According to the U.S. Energy Information Administration (EIA), the average annual electricity consumption for an American household in 2018 was 10,972 kWh, an average of 914 kWh per month (EIA 2019). The number of American homes is determined by dividing the annual amount of green power procured in kilowatt-hours (kWh) by 10,972 kWh.

Calculation

The conversion factor for this equivalency statement is [your annual green power purchase in kWh]/[10,972 kWh/American home/year].

Source

• EIA (2019). How much electricity does an American home use?

Wind Turbines Running for One Year

In 2018, the average nameplate capacity of wind turbines installed in the United States was 2.43 megawatts (MW) (DOE 2019a). The average wind capacity factor in the U.S. in 2018 was 34.98 percent (DOE 2019b). Electricity generation from an average wind turbine is determined by multiplying the average nameplate capacity of a wind turbine in the United States (2.43 MW) by the average U.S. wind capacity factor (0.3498) and by the number of hours per year (8,760 hours).

Calculation

[2.43 MW average nameplate capacity] x [0.3498] x [8,760 hours/year] x [1,000 kWh/MWh] = 7,446,123 kWh generated annually from one wind turbine.

The conversion factor for this equivalency statement is [your annual green power purchase in kWh]/[7,446,123 kWh/average turbine/year].

Sources

• DOE (2019a). 2018 Wind Technologies Market Report (PDF) (103 pp, 3.4MB) U.S. Department of Energy, Energy Efficiency and Renewable Energy Division.
• DOE (2019b). 2018 Wind Technologies Market Report Data (XLSX) (192K) (Figure 36 worksheet) U.S. Department of Energy, Energy Efficiency and Renewable Energy Division.

Number of Football Fields of Solar Powered for One Year

The number of American football fields covered with solar panels is determined by dividing the annual amount of green power procured in kilowatt-hours (kWh) by 1,287,336 kWh, which is the estimated annual electricity output of one football field (including end zones) covered by PV solar panels.

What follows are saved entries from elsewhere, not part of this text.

OK so SmAgSn [P-6m2] has an ML-estimated cell parameter a of 4.709 ångströms.
Room-temperature ML-estimated heat conductivity of Zn$_{0.01}$Ba$_{0.99}$AgB$_{3}$S$_{6}$: 0.0066 W/(cm K)
As$_{4}$Ba$_{3}$S$_{16}$Yb$_{2}$ is described by an ML-estimated band gap of 3.1 electron-volts.
Room-temperature ML-estimated ΔH_f of RbPF6: -3.00 eV/atom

{"compound": "intermetallic ZrPtGa", "space_group": "Pnma", "system": "(111) facet", "method": "an ML model of the study of adsorption in HSE06 (starting from r2SCAN+rVV10's structures)", "ΔE_O* (HSE06) [eV]": -1.82}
Output of a DFT surrogate for real and hypothetical materials (not calculations)

ML-r2SCAN predicts that Ba3N14 (P2_1/c) has a Fröhlich electron-phonon coupling parameter for holes of 12.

formula  space group  theory  remark  result
In0.375Ga0.625As0.8125Sb0.1875/InSb0.4375As0.5625 heterojunction on a (110) InAs substrate  -  ML-HSE06 + spin-orbit coupling  this method failed a lab check  band offset CBM(second layer) − CBM(first layer) 0.29 eV
Hg0.0625Zn0.6875Mg0.25Se/In0.3125Al0.6875As0.5625Sb0.4375 on InP(001)  -  ML-HSE06 + spin-orbit coupling  this method failed a lab check  band offset CBM(second layer) − CBM(first layer) 0.52 eV
Sr4Ba2Hf5TiO18  P-3m1  ML-DFT-r2SCAN  without LO-TO splitting  highest phonon wavenumber at q = 0 (without LO–TO splitting) 835 cm-1
amorphous Ta38Hf31Sc31 oxide  -  ML-DFT-r2SCAN  a learned potential made the glass  static dielectric constant ε0 19.6
monoclinic Mg4Cd2Cu3Br18  C2/m, monoclinic  ML-r2SCAN+U+rVV10  -  average electron effective mass 14.1 mₑ
Ge/Ge0.53125Si0.46875 heterojunction on a (001) Si0.25Ge0.75 substrate  -  ML-HSE06 + spin-orbit coupling  this method failed a lab check  band offset VBM(first layer) − VBM(second layer) 0.40 eV
In0.0625Ga0.9375As/Al0.25Ga0.75As0.8125Sb0.1875 on In0.3125Al0.6875P(001)  -  ML-HSE06 + spin-orbit coupling  this method failed a lab check  band offset CBM(second layer) − CBM(first layer) 0.29 eV
glassy 37Nb2O5–63ZrO2 (mol%)  -  ML-DFT-r2SCAN  a learned potential made the glass  static dielectric constant ε0 23.4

S₁₃Sb₃₀Si₅₇ glass
functional: ML-r2SCAN+rVV10
remark: a learned potential made the glass
density: 3.89 g cm⁻³

Sc₀.₈₇La₀.₁₃O₁.₅ glass
functional: ML-r2SCAN+rVV10
remark: a learned potential made the glass
density: 4.29 g cm⁻³

amorphous Ni79Y21 oxynitride with 87% N
functional: ML-r2SCAN+rVV10
remark: a learned potential made the glass
density: 5.88 g cm⁻³

TiO₂/La₂O₃-doped ZrO₂ glass (13.8 mol% TiO₂ and 6.4 mol% La₂O₃)
functional: ML-r2SCAN+rVV10
remark: a learned potential made the glass
density: 5.44 g cm⁻³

Predictions of a model fitted to DFT for real and hypothetical materials (not calculations).

According to ML-r2SCAN+rVV10, a film of niobium(110) on dinickel silicide (100) (remark: this method failed a lab check) has a work of separation of 4.3 J/m^2.
According to ML-r2SCAN+rVV10, a film of hafnium(0001) on rutile-type germanium dioxide (101) (remark: this method failed a lab check) has a work of separation of 5.0 J/m^2.
According to ML-r2SCAN+rVV10, a film of cadmium(0001) on yttrium disilicate (110) (remark: this method failed a lab check) has a work of separation of 0.6 J/m^2.
According to ML-r2SCAN+rVV10, a film of titanium nitride (001) on C-terminated molybdenum monocarbide (0001) (remark: this method failed a lab check) has a work of separation of 4.3 J/m^2.
At the ML-r2SCAN+rVV10 level, Ru(0001) on TeO2(101) (paratellurite structure) (remark: this method failed a lab check) shows a work of separation of 1.5 J/m^2.
At the ML-r2SCAN+rVV10 level, a film of magnesium(0001) on molybdenum dioxide (010) (remark: this method failed a lab check) shows a work of separation of 2.2 J/m^2.
At the ML-r2SCAN+rVV10 level, a film of sodium(110) on lithium tantalate (112̄0) (remark: this method failed a lab check) shows a work of separation of 0.8 J/m^2.
At the ML-r2SCAN+rVV10 level, a film of titanium(0001) on titanium carbide (110) (remark: this method failed a lab check) shows a work of separation of 5.9 J/m^2.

# Values estimated by a neural network for real and hypothetical materials (not first-principles results)

When a (010)-oriented H2PbO2 surface in P-1, #2 is calculated with ML-r²SCAN, the VBM depth below vacuum is 5.31 eV.
When MgTcO4Br in C2/m, #12 is calculated with ML-HSE, the estimated Eg is 2.56 eV.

Fe7CoSi4 (space group R3m), neutral Si monovacancy (V_Si), Si-rich
functional: ML-r²SCAN
energy of formation: 1.49 eV

Y3Sc9Sn2S8 (space group I4/mmm), neutral S vacancy, S-rich
functional: ML-r²SCAN
energy of formation: 4.58 eV

BaCdGa4O8 (space group P-31m), neutral Ga vacancy, Ga-rich
functional: ML-r²SCAN
energy of formation: 8.83 eV

Sm3Ga5O12 garnet, neutral Ga monovacancy (V_Ga), Ga-rich
functional: ML-r²SCAN
energy of formation: 9.00 eV

scandium disilicate (space group P21/m), neutral O monovacancy (V_O), O-rich
functional: ML-r²SCAN
energy of formation: 5.71 eV

Cr3Si-type Ta3Pt, neutral Ta monovacancy (V_Ta), Ta-rich
functional: ML-r²SCAN
energy of formation: 2.53 eV

Ti5Sn2N3 (space group R-3m), neutral N monovacancy (V_N), N-rich
functional: ML-r²SCAN
energy of formation: 3.39 eV

LaSmSe2O2 (space group P21), neutral La monovacancy (V_La), La-rich
functional: ML-r²SCAN
energy of formation: 9.84 eV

Estimates, from a fitted model

For each compound: ML-estimated band gap [eV]; ML-estimated atomic volume [Å³ per atom]; ML-estimated highest optical mode frequency [cm^-1]
potassium cadmium arsenide (KCdAs), 0.43, 27.7, 180
cesium cadmium bromide (CsCd2Br5), 3.85, 33.4, 210
Cs2NaFeCl5.8F0.2, 2.31, 27.6, 310
PAgS2, 2.52, 20.5, 570
silver lead sulfide (Ag2PbS2), 1.18, 21.9, 260
rubidium sodium bismuth chloride (Rb2NaBiCl6), 3.19, 30.5, 260
Ba20SiSe7S15, 3.17, 32.3, 300
barium copper bismuth selenide (Ba0.4Cu0.32Bi1.6Se3), 0.56, 28.3, 190
KRbLi6TeO6, 4.13, 13.14, 750
HoS2Tl, 2.02, 25.6, 260
La1.96Nb0.04Ga0.33BiS5, 1.61, 24.4, 370
rubidium indium copper selenide (Rb2In3CuSe6), 1.59, 30.1, 240
H6Pb4Se, 1.59, 18.88, 1600
As0.4O21P1.6Se6Sr4, 4.52, 14.96, 1000
cadmium gallium telluride (CdGa4Te7), 1.54, 31.2, 230
Ba1.94Tl0.06GdInTe5 [Cmc2_1, No. 36], 1.36, 35.6, 190
Sr2MnGa0.8Fe0.2O5.5, 1.90, 12.38, 730
Hg(AlO2)2 [Fd-3m], 3.53, 10.57, 790
Mg2As1.42Sb0.58Se5, 1.44, 24.6, 320
terbium europium indium oxide (Tb0.22Eu0.78In3O6), 3.06, 13.25, 670
MgSb2SiS4, 1.76, 23.6, 480
NdSb2S4Cl, 1.63, 24.4, 330
ZnInAlSe2S2, 2.92, 23.9, 420
lutetium(III) telluride, 1.22, 32.6, 160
Properties predicted by machine learning for materials that may not exist (not first-principles results)

[ML-r2SCAN with HSE06's shift] amorphous 74Nb2O5·18Ta2O5·8La2O3 (remark: a learned potential made the glass; this method failed a lab check): estimated Eg (Tauc) = 4.2 eV
[ML-r2SCANh] CuBeSi2SeS4 (P42/m, No. 84): ε(0) = 5.6
[ML-r2SCAN] ordered Ti14Al1.5In0.5B3 (R3, No. 146): E_form = -0.3 eV per atom
[ML-HSE06+SOC] In0.8125Al0.1875Sb/Zn0.375Mg0.625Te on InP(001) (remark: this method failed a lab check): conduction band offset of Zn0.375Mg0.625Te with respect to In0.8125Al0.1875Sb = 0.6 eV
[ML-r2SCAN] Ni54Y46 metallic glass (remark: a learned potential made the glass): formation energy E_f = -0.3 eV per atom
[ML-r2SCAN] SnMnNi2(331) (Fm-3m, No. 225): vacuum work function = 4.3 eV
[ML-r2SCAN+rVV10] BiCa2BaNa3Sb2 (Amm2, No. 38): CBM effective mass = 0.4 m_e
[ML-r2SCAN+rVV10 with HSE06 band edges] Ir4Si5(001) (P21/m) contact on C(111) (Fd-3m) (remark: this method failed a lab check): n-type Schottky barrier height = 4.4 eV
[ML-r2SCAN+rVV10] Cs3TeO4Cl (P-43m, No. 215): CBM effective mass = 0.6 m_e
[ML-r2SCAN with hybrid band edges] amorphous Ga0.7Nb0.3O1.8 on InSb (remark: a learned potential made the glass; this method failed a lab check): conduction band discontinuity (Ga0.7Nb0.3O1.8 minus InSb) = 2.0 eV
[ML-r2SCAN] Sc2Ti2Ni2O (P-3m1): bulk modulus B0 = 137 GPa
[ML-r2SCAN] Nb3ZrC4 (Ama2, No. 40): resistivity ρ at 300 K = 45 micro-ohm cm
[ML-r2SCAN+rVV10 with HSE06 band edges] Ag3YP2S8 (C2/c, No. 15), O-for-P substitution (O(P)), under the most favorable growth conditions for the defect (remark: further charges may be stable): formation energy (EF = Eg/2) = 2.7 eV
[ML-r2SCAN+rVV10 with HSE06 band edges] ZnTe(110) (F-43m) on top of CdS(110) (F-43m), fit 2: valence band offset of ZnTe with respect to CdS = 1.3 eV
[ML-r2SCAN with hybrid band edges] amorphous Ge0.6Mg0.4O1.6–GaN interface (remark: a learned potential made the glass; this method failed a lab check): conduction band discontinuity (Ge0.6Mg0.4O1.6 minus GaN) = 1.2 eV
[ML-r2SCAN] AuMn2Te6 (Pbca, No. 61): plasma energy = 2.0 eV
[ML-r2SCAN with HSE06 band edges] SiO(SeO3) (C2/m), Te on Si's site (remark: further charges may be stable): charge-state transition level (+/0) referenced to the VBM = 2.0 eV
[ML-r2SCAN+U] MnCo4Ca5O14 (P21, No. 4): effective mass (holes) = 6 m_e
[ML-HSE06+SOC] Al0.3125Ga0.6875As0.5625P0.4375/GaAsSb (25% Sb) heterostructure on In0.25Al0.75P(001) (remark: this method failed a lab check): conduction band offset of GaAs0.75Sb0.25 with respect to Al0.3125Ga0.6875As0.5625P0.4375 = -0.2 eV
[ML-r2SCAN] RhCo5Al (I41/amd, No. 141): E_form = -0.1 eV per atom
[ML-r2SCAN+rVV10] Cd3BeY3La3Te13 (C2/c, No. 15): E_form = -1.3 eV per atom
[ML-r2SCAN with HSE06 band edges] Ta2Pd3Se8 (Pbam), Hf on Ta's site (remark: further charges may be stable): charge-state transition level (+/0) referenced to the VBM = 0.1 eV
[ML-r2SCAN+rVV10 with HSE06 band edges] GeO2(110) (P42/mnm) on top of ScNiSb(110) (F-43m): valence band offset of GeO2 with respect to ScNiSb = -3.4 eV
[ML-r2SCAN] Ra2Sr10Ca3Ge5I10 (R-3): ion-clamped dielectric constant (r²SCAN) = 7.4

{"compound": "ordered Cs0.5Rb0.5LiSe", "space_group": "P4mm, no. 99", "method": "ML-r²SCAN+rVV10 shifted to the HSE06 gap", "birefringence at 589 nm": 0.0228}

Calculating annual PV solar system output is a function of the equation E = A * r * H * PR, in which:

• A = Total solar panel Area (m²)
• r = Solar panel efficiency (%)
• H = Annual average solar radiation on tilted panels (shadings not included)
• PR = Performance ratio, coefficient for losses (range between 0.5 and 0.9)
• E = Energy (kWh)

The factors for this equation were determined in consultation with experts at the National Renewable Energy Laboratory (NREL) based upon conservative best estimates and utilization of NREL's Annual Technology Baseline (ATB) tool and PVWatts Calculator. Based on these resources, NREL recommends these factors:

• A = 5,353.36 m2 (109.7 m x 48.8 m = area of American football field, including end zones)
• r = 15.2% solar panel efficiency of PV module (NREL 2019, Annual Technology Baseline, Solar Distributed Commercial PV: capacity factor for an average mid-resource location, Kansas City, MO)
• H = 1,839.6 kWh/m2/year annual average solar radiation for an average mid-resource location, Kansas City, MO (5.04 kWh/m2/day x 365 days) (NREL 2020, PVWatts Calculator)
• PR = 86% performance ratio (NREL 2020, PVWatts Calculator: 14% system losses)

Calculation

Note: Due to rounding, performing the calculations given in the equation below may not return the exact results shown.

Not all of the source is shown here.